Optimizing Energy Consumption in Stochastic Production Systems: Using a Simulation-Based Approach for Stopping Policy (2505.11536v1)

Abstract: In response to the escalating need for sustainable manufacturing, this study introduces a Simulation-Based Approach (SBA) to model a stopping policy for energy-intensive stochastic production systems, developed and tested in a real-world industrial context. The case company - an energy-intensive lead-acid battery manufacturer - faces significant process uncertainty in its heat-treatment operations, making static planning inefficient. To evaluate a potential sensor-based solution, the SBA leverages simulated sensor data (using a Markovian model) to iteratively refine Bayesian energy estimates and dynamically adjust batch-specific processing times.

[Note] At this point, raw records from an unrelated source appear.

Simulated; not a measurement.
{"formula": "NiAuSn2", "space_group": "P-3m1", "property": "Mössbauer parameters", "of": {"nucleus": "119Sn"}, "method": {"name": "r²SCAN", "program": "dft", "known_error": "In our tests its isomer shifts missed 27 measured ones by 0.12 mm/s on average, and its splittings were typically a quarter off, and too large for tin(II)."}, "notes": ["The parameters are for atoms at rest. Velocities are for the γ ray of 23.87 keV. The splitting has the sign of eQVzz, for the excited level's tabulated quadrupole moment Q of −132 mb (Stone, IAEA, INDC(NDS)-0833, 2021).", "The isomer shift is against CaSnO₃ or SnO₂, from the density at the nucleus by a straight line that is fitted to the measured shifts of 27 sites. How well it ranks similar crystals hasn't been tested.", "Spin–orbit coupling is left out, which can move the gradients at and beside Au and Sn. In our tests it moved some heavy elements' by next to nothing, and Bi's in Bi₂Se₃ by over half."], "structure": {"cell": {"a": 4.126, "c": 5.298}, "sites": [["Ni", "1a", 0, 0, 0], ["Au", "1b", 0, 0, 0.5], ["Sn", "2d", "1/3", "2/3", 0.21]], "relaxed_in": "r²SCAN", "starting_structure": "a calculated one from the Materials Project"}, "values": {"sites": {"Sn": {"isomer_shift_mm_per_s": 1.91, "quadrupole_splitting_mm_per_s": -0.62, "Vzz_1e21_V_per_m2": 7.45, "asymmetry": 0, "Vzz_axis": "along c"}}}, "ground_state": {"method": "r²SCAN", "program": "dft", "energy_above_hull_meV_per_atom": 0, "magnetic_order": "none"}, "notes_on_the_results": {"notes": ["By Löwdin's projections, Sn's valence shell holds 1.56 s and 2.76 p electrons, of which the p orbital along the axis of Vzz holds 0.87 electrons, and the two across it 0.94 each on average. These counts move charge from anions to cations, so they compare only between sites with like neighbours, and to about 0.03 electron. In our tests an imbalance of under 0.2 electron followed the gradient poorly. In a few test crystals an s electron was worth about +3.6 mm/s of shift, and a p electron −0.4."]}, "run_times": {"this_property": ["r²SCAN single point with electric field gradients, 2 runs (4 atoms): 10 s (6,174 k-points) and 26 s (13,122 k-points) on 16 vCPUs (AMD EPYC).", "r²SCAN single point (4 atoms, 3,328 k-points): 27 s on 4 vCPUs (AMD EPYC).", "Together these used 11 vCPU-minutes."]}}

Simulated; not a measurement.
{"formula": "ZnMn5Cl12", "space_group": "C2/m", "property": "a calculation that gave no result", "of": {"calculation": "magnetocrystalline anisotropy", "settings": {"functional": "r2SCAN", "self-consistent": false}}, "method": {"name": "magnetocrystalline anisotropy, for the crystal as relaxed in r²SCAN+U+rVV10 (U = 1.7 eV on Mn)", "program": "dft"}, "notes": ["The remaining notes are on the crystal's structure and ground state.", "In our tests on five chlorides and bromides, the gap in r²SCAN with a U was up to 1.5 eV too narrow.", "r²SCAN+U+rVV10 can choose the wrong magnetic order, or give one to a crystal that really has none."], "caution": "The crystal's structure or ground state is in some doubt; see the notes after the results.", "structure": {"cell": {"a": 6.347, "b": 10.994, "c": 11.812, "beta": 79.68}, "sites": [["Zn", "2a", 0, 0, 0], ["Mn", "2d", 0, 0.5, 0.5], ["Mn", "4g", 0, 0.3333, 0], ["Mn", "4h", 0, 0.1667, 0.5], ["Cl", "4i", 0.2072, 0, 0.3793], ["Cl", "4i", 0.3635, 0, 0.8821], ["Cl", "8j", 0.1228, 0.1621, 0.1179], ["Cl", "8j", 0.2068, 0.3332, 0.3792]], "relaxed_in": "r²SCAN+U+rVV10 (U = 1.7 eV on Mn)", "starting_structure": "a guess, made by putting other elements into another crystal's structure, and relaxing or resizing it with learned potentials"}, "ground_state": {"method": "r²SCAN+U+rVV10", "program": "dft", "energy_above_hull_meV_per_atom": 5, "magnetic_order": "ferrimagnetic", "kind_of_order_is_decided_in_this_method": false}, "notes_on_the_results": {"notes": ["The anisotropy is not settled, since the spins' response to spin–orbit coupling comes out unstable. An unstable response may be the method's fault, or the calculated collinear order may be no minimum.", "The remaining notes are on the crystal's structure and ground state.", "The magnetic order is undecided, since the lowest states are too close to rank with confidence.", "The gap depends on the order: in r²SCAN+U+rVV10 and on the same k-points, another state, with opposed spins and no net moment, has a gap that is 0.40 eV wider."]}, "run_times": {"this_calculation": ["r²SCAN single point with force-theorem magnetic anisotropy, stopped by an error, 3 runs (18 atoms, 30 k-points, spin-polarised): 61 s to 2.7 min each on 16 vCPUs (Intel Xeon), summing to 5.0 min."]}}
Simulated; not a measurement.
{"formula": "ScZrCu", "space_group": "Fmmm", "property": "plasma frequency and Fermi velocity", "method": {"name": "r²SCAN", "program": "The DFT code and BoltzTraP2 26.3.1", "known_error": "In our tests on 28 metals, its plasma frequencies missed the measured ones by 13% in the median and were mostly too high, most of all in the magnets Fe and FeSn, at 1.7 and 2.6 times the measured."}, "notes": ["BoltzTraP2 interpolated the bands from 803 irreducible k-points. The sums over the Fermi surface are at 300 K, without spin–orbit coupling. The plasma frequency is Drude's, unscreened. All electrons are taken to have one mean free path λ, which isn't calculated. Correlations that make electrons heavier are left out."], "structure": {"cell": {"a": 5.013, "b": 8.825, "c": 10.371}, "sites": [["Sc", "8i", 0, 0, 0.1437], ["Zr", "8h", 0, 0.3319, 0], ["Cu", "8f", 0.25, 0.25, 0.25]], "relaxed_in": "r²SCAN", "starting_structure": "a calculated one from the Alexandria database"}, "values": {"plasma_frequency_eV": 2.56, "rms_fermi_velocity_1e5_m_per_s": 3.17, "resistivity_times_mean_free_path_1e-16_ohm_m2": 25.2, "lowest_plasma_frequency_eV": 2.27, "highest_plasma_frequency_eV": 2.83, "resistivity_times_mean_free_path_along_best_axis_1e-16_ohm_m2": 21.8, "resistivity_times_mean_free_path_along_worst_axis_1e-16_ohm_m2": 31.1}, "ground_state": {"method": "r²SCAN", "program": "dft", "energy_above_hull_meV_per_atom": 42, "magnetic_order": "none"}, "notes_on_the_results": {"notes": ["The plasma frequency is 2.83 eV along a, 2.55 along b and 2.27 along c, with a root mean square of 2.56. On their own k-mesh, these sums have 0.48 states per eV and atom at the Fermi level.", "The resistivity times λ is 21.8 × 10⁻¹⁶ Ω m² along a, 24.3 along b and 31.1 along c, with a harmonic mean of 25.2."]}, "run_times": {"this_property": ["r²SCAN single point with band energies (6 atoms, 8×8×8 k-mesh, bands at 125 k-points): 17 s on 4 vCPUs (AMD EPYC).", "r²SCAN single point with band energies, 4 runs (6 atoms, 8×8×8 k-mesh): from 8 s (bands at 313 k-points) to 13 s (bands at 320 k-points) on 16 vCPUs (AMD EPYC), summing to 42 s.", "BoltzTraP2, band interpolation and Boltzmann transport, 3 runs (6 atoms): from 4 s (5 bands, 125 irreducible k-points) to 6 s (6 bands, 803 irreducible k-points) on 4 vCPUs (AMD EPYC), summing to 15 s.", "Together these used 13 vCPU-minutes."]}}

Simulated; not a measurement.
{"formula": "BaMgPt2In", "space_group": "I-4m2", "property": "plasma frequency and Fermi velocity", "method": {"name": "r²SCAN", "program": "The DFT code and BoltzTraP2 26.3.1", "known_error": "In our tests on 28 metals, its plasma frequencies missed the measured ones by 13% in the median and were mostly too high, most of all in the magnets Fe and FeSn, at 1.7 and 2.6 times the measured."}, "notes": ["BoltzTraP2 interpolated the bands from 161 irreducible k-points. The sums over the Fermi surface are at 300 K, without spin–orbit coupling. The plasma frequency is Drude's, unscreened. All electrons are taken to have one mean free path λ, which isn't calculated. Correlations that make electrons heavier are left out."], "structure": {"cell": {"a": 4.429, "c": 11.947}, "sites": [["Ba", "2a", 0, 0, 0], ["Mg", "2c", 0, 0.5, 0.25], ["Pt", "4e", 0, 0, 0.3861], ["In", "2d", 0, 0.5, 0.75]], "relaxed_in": "r²SCAN", "starting_structure": "a calculated one from the Open Quantum Materials Database"}, "values": {"plasma_frequency_eV": 4.69, "rms_fermi_velocity_1e5_m_per_s": 6.58, "resistivity_times_mean_free_path_1e-16_ohm_m2": 15.4, "lowest_plasma_frequency_eV": 4.61, "highest_plasma_frequency_eV": 4.74, "resistivity_times_mean_free_path_along_best_axis_1e-16_ohm_m2": 14.4, "resistivity_times_mean_free_path_along_worst_axis_1e-16_ohm_m2": 18.2}, "ground_state": {"method": "r²SCAN", "program": "dft", "energy_above_hull_meV_per_atom": 27, "magnetic_order": "none"}, "notes_on_the_results": {"notes": ["The plasma frequency is 4.74 eV in the ab plane and 4.61 along c, with a root mean square of 4.69. On their own k-mesh, these sums have 0.46 states per eV and atom at the Fermi level.", "The resistivity times λ is 14.4 × 10⁻¹⁶ Ω m² in the ab plane and 18.2 along c, with a harmonic mean of 15.4."]}, "run_times": {"this_property": ["r²SCAN single point with band energies, 3 runs (5 atoms, 400 k-points): from 23 s (bands at 87 k-points) to 32 s (bands at 320 k-points) on 4 vCPUs (AMD EPYC), summing to 83 s.", "BoltzTraP2, band interpolation and Boltzmann transport, 2 runs (5 atoms, 4 bands): 10 s (87 irreducible k-points) and 10 s (161 irreducible k-points) on 4 vCPUs (AMD EPYC).", "Together these used 6.9 vCPU-minutes."]}}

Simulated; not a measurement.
{"formula": "SnP4O12", "space_group": "C2/c", "property": "effective masses", "method": {"name": "r²SCAN without spin–orbit coupling or phonons, as the bare bands' conductivity masses, averaged over each edge's carriers at 300 K", "program": "The DFT code and BoltzTraP2 26.3.1", "known_error": "We have no test on bands as narrow as its holes', whose masses depend strongly on the functional, and whose real carriers often hop as small polarons, while in our tests the electrons' masses of 12 semiconductors were 8% off HSE06's."}, "notes": ["A carrier's mass is the harmonic mean over directions.", "The distance to the next band is the least at one k-point, among the states within 0.1 eV of the edge.", "Coordinates of k are in the reciprocal axes of the conventional cell.", "The remaining notes are on the crystal's structure and ground state.", "The gap in r²SCAN is typically 20 to 30% too narrow, by our tests."], "caution": "The crystal's structure or ground state is in some doubt; see the notes after the results.", "structure": {"cell": {"a": 11.853, "b": 8.343, "c": 9.938, "beta": 117.43}, "sites": [["Sn", "4c", 0.25, 0.25, 0], ["P", "8f", -0.0124, 0.2381, 0.0244], ["P", "8f", 0.1817, 0.0018, 0.6967], ["O", "8f", 0.0378, 0.3805, 0.4118], ["O", "8f", 0.0575, 0.0992, 0.153], ["O", "8f", 0.0615, 0.2391, 0.9322], ["O", "8f", 0.1433, 0.1461, 0.5819], ["O", "8f", 0.2272, 0.0618, 0.8549], ["O", "8f", 0.2219, 0.4027, 0.826]], "relaxed_in": "r²SCAN", "starting_structure": "a calculated one from the Materials Project"}, "values": {"electron_mass_mₑ": 0.68, "electron_masses_by_direction_mₑ": {"along c": 0.5, "along b": 0.68, "normal to the bc plane": 1.1}, "electron_density_of_states_mass_mₑ": 0.7, "effective_density_of_conduction_states_at_300_K_per_cm3": 1.5e+19, "conduction_bottom_at": "Γ", "distance_to_the_next_conduction_band_eV": 1.33, "hole_mass_mₑ": 11, "hole_masses_by_direction_mₑ": {"along c": 4.4, "along b": 30, "normal to the bc plane": 47}, "hole_density_of_states_mass_mₑ": 12, "effective_density_of_valence_states_at_300_K_per_cm3": 1e+21, "valence_top_at": "near k = (0, 0.7, 0)", "distance_to_the_next_valence_band_eV": 0.0}, "ground_state": {"method": "r²SCAN", "program": "dft", "energy_above_hull_meV_per_atom": 38, "magnetic_order": "none"}, "notes_on_the_results": {"notes": ["The remaining notes are on the crystal's structure and ground state.", "Another structure of this formula, one from the Materials Project in space group Pbcn, lies 19 meV per atom below the crystal."]}, "run_times": {"this_property": ["r²SCAN single point with band energies, 5 runs (34 atoms, 30 k-points): from 13 s (bands at 44 k-points) to 2.1 min (bands at 294 k-points) on 16 vCPUs, summing to 4.6 min.", "r²SCAN single point with band energies (34 atoms, 30 k-points, bands at 1 k-point): 34 s on 4 vCPUs (Intel Xeon).", "BoltzTraP2, band interpolation and Boltzmann transport (34 atoms, 6 bands, 532 irreducible k-points): 4 s on 4 vCPUs (Intel Xeon).", "Together these used 76 vCPU-minutes."]}}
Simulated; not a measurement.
{"formula": "NbPS", "space_group": "Immm", "property": "surface energy and work function", "of": {"face": "(0 1 0)", "termination": "P, with Nb2S2 at 1.24 Å beneath it as cut"}, "method": {"name": "r²SCAN on a slab", "program": "dft", "known_error": "In our r²SCAN tests, work functions were 0.2 eV too low on average and up to 0.7 (37 faces of 16 crystals), and five elements' mean surface energies within 21% of measurement; compounds' are untested."}, "notes": ["The surface stress is rough: in our test on one face of a metal, it went from 0.8 to 1.9 N/m with the mesh and the thickness.", "The cut isn't flat, but goes round some atoms.", "The cut breaks 9.6 Nb–S (2.59 Å) and 4.8 P–P (2.24 Å) bonds per nm², for the two new faces together.", "The slab is bare and stoichiometric. A learned potential (PET-OMat) chose its cut and starting positions, from which r²SCAN relaxed it. A reconstruction may have been missed, and no other thickness was tried."], "structure": {"cell": {"a": 3.494, "b": 4.715, "c": 11.91}, "sites": [["Nb", "4i", 0, 0, 0.3774], ["P", "4g", 0, 0.2378, 0], ["S", "4j", 0.5, 0, 0.2136]], "relaxed_in": "r²SCAN", "starting_structure": "a measured one from the Crystallography Open Database", "slab": {"atoms": 30, "thickness_A": 11.8, "surface_cell": {"a": 3.49, "b": 11.91, "gamma": 90.0}}}, "values": {"surface_energy_J_per_m2": 0.58, "work_function_eV": 5.19, "tensile_surface_stress_averaged_over_directions_N_per_m": 3.0, "outer_atoms_move_out_from_slab_middle_A": {"P": -0.03}}, "ground_state": {"method": "r²SCAN", "program": "dft", "energy_above_hull_meV_per_atom": 42, "magnetic_order": "none"}, "run_times": {"this_property": ["The learned potential PET-OMat, first guess at the structure, which DFT may not use (6 atoms): 8 s on 4 vCPUs (Intel Xeon).", "The learned potential PET-OMat, screening and relaxations of candidate slabs, 3 runs (at most 112 atoms): from 24 s (1 face) to 2.3 min (13 faces) on 16 vCPUs, summing to 3.3 min.", "r²SCAN relaxation in a fixed cell, 3 runs (cell with vacuum, 6 steps): from 18 s (18 atoms, 88 k-points) to 38 s (24 atoms, 66 k-points) on 16 vCPUs (AMD EPYC), summing to 85 s.", "r²SCAN single point, 6 runs: from 15 s (18 atoms, 192 k-points, cell with vacuum) to 36 s (6 atoms, 2,160 k-points) on 16 vCPUs, summing to 2.4 min.", "Together these used 1.9 vCPU-hours.", "These runs were for 3 cuts of its faces together."]}}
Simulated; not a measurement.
{"formula": "CuInGaO4", "space_group": "R3m", "property": "magnetic ground state among collinear orders", "method": {"name": "r²SCAN+U (U = 3 eV on Cu)", "program": "dft", "known_error": "It can choose the wrong order, or give one to a crystal that really has none, and on three antiferromagnets of divalent Cu in our tests, r²SCAN with a U made the strongest coupling 1.3 to 1.9 times the measured one. Its competing phases and elements may have used any of our builds. Put on one zero, their energies agreed within 0.13 meV per atom in nine of ten, but about one magnetic run in fifty ended in another state."}, "notes": ["The moments are spins alone, and a site's is that within a sphere whose radius is about 0.4 of its atom's shortest bond.", "A label such as O1 counts that element's sites, in the structure's order.", "In our tests on ten oxides and oxychlorides of divalent Cu, the gap in r²SCAN with a U missed measured ones by 0.4 eV on average, and was from 1.0 too narrow to 0.4 too wide."], "caution": "Some of these results are doubtful; see the notes after them.", "values": {"magnetic_order": "ferromagnetic", "kind_of_order_is_decided_in_this_method": false, "net_moment_μB_per_formula_unit": 1.0, "magnetisation_T": 0.14, "site_moments_μB": {"Cu": 0.73, "O1": 0.07, "O2": 0.1, "O4": 0.07}, "list_of_orders": [{"order": "spins opposed in none of the Cu–Cu pairs at 3.40 Å, none at 5.89 Å and all at 8.31 Å", "energy_meV_per_magnetic_atom": -0.1}, {"order": "spins opposed in none of the Cu–Cu pairs at 3.40 Å, none at 5.89 Å and half at 8.31 Å", "energy_meV_per_magnetic_atom": -0.1}, {"order": "parallel spins", "energy_meV_per_magnetic_atom": 0}, {"order": "spins opposed in 1/3 of the Cu–Cu pairs at 3.40 Å, 2/3 at 5.89 Å and 1/6 at 8.31 Å", "energy_meV_per_magnetic_atom": 1.7}]}, "structure": {"cell": {"a": 3.4, "c": 24.232}, "sites": [["Cu", "3a", 0, 0, 0], ["In", "3a", 0, 0, 0.2147], ["Ga", "3a", 0, 0, 0.425], ["O", "3a", 0, 0, 0.0874], ["O", "3a", 0, 0, 0.3466], ["O", "3a", 0, 0, 0.5033], ["O", "3a", 0, 0, 0.9204]], "relaxed_in": "r²SCAN+U (U = 3 eV on Cu)", "starting_structure": "a calculated one from the Alexandria database"}, "ground_state": {"method": "r²SCAN+U", "program": "dft", "energy_above_hull_meV_per_atom": 68}, "notes_on_the_results": {"notes": ["By their coarse meshes of k-points, the list's energies can be several meV off.", "The magnetic order is undecided, since the lowest states are too close to rank with confidence. One of them has opposed spins and no net moment, and the values are for another.", "No state is clearly lower than this one, of those found from eight collinear starts. The list's distances and energies, per Cu, are from rougher runs with fewer k-points, on the structure relaxed from parallel spins. With the full k-points, and relaxed only where that promised a gain, the best other state lies 0.1 meV per Cu lower. That is so slight that parallel spins are shown by convention. In the rougher runs, an opposed order at +2.9 meV per Cu has a gap in r²SCAN+U that is 0.27 eV wider than parallel spins'. The list leaves out further states, from +2.9 up.", "The electrons with a U may settle in several states, and this is the lowest that a search found in this cell."]}}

A full-factorial numerical simulation, mirroring the company's 2024 heat-treatment process, evaluates the SBA's energy reduction potential, configuration robustness, and sensitivity to process uncertainty and sensor distortion. Results are benchmarked against three planning scenarios: (1) Optimized Planned Processing Times (OPT); (2) the company's Current Baseline Practice; and (3) an Ideal Scenario with perfectly known energy requirements. SBA significantly outperforms OPT across all tested environments and in some cases even performs statistically equivalent to an Ideal Scenario. Compared to the Current Baseline Practice, energy input is reduced by 14-25%, depending on uncertainty and sensor accuracy. A Pareto analysis further highlights SBA's ability to balance energy and inspection-labour costs, offering actionable insights for industrial decision-makers.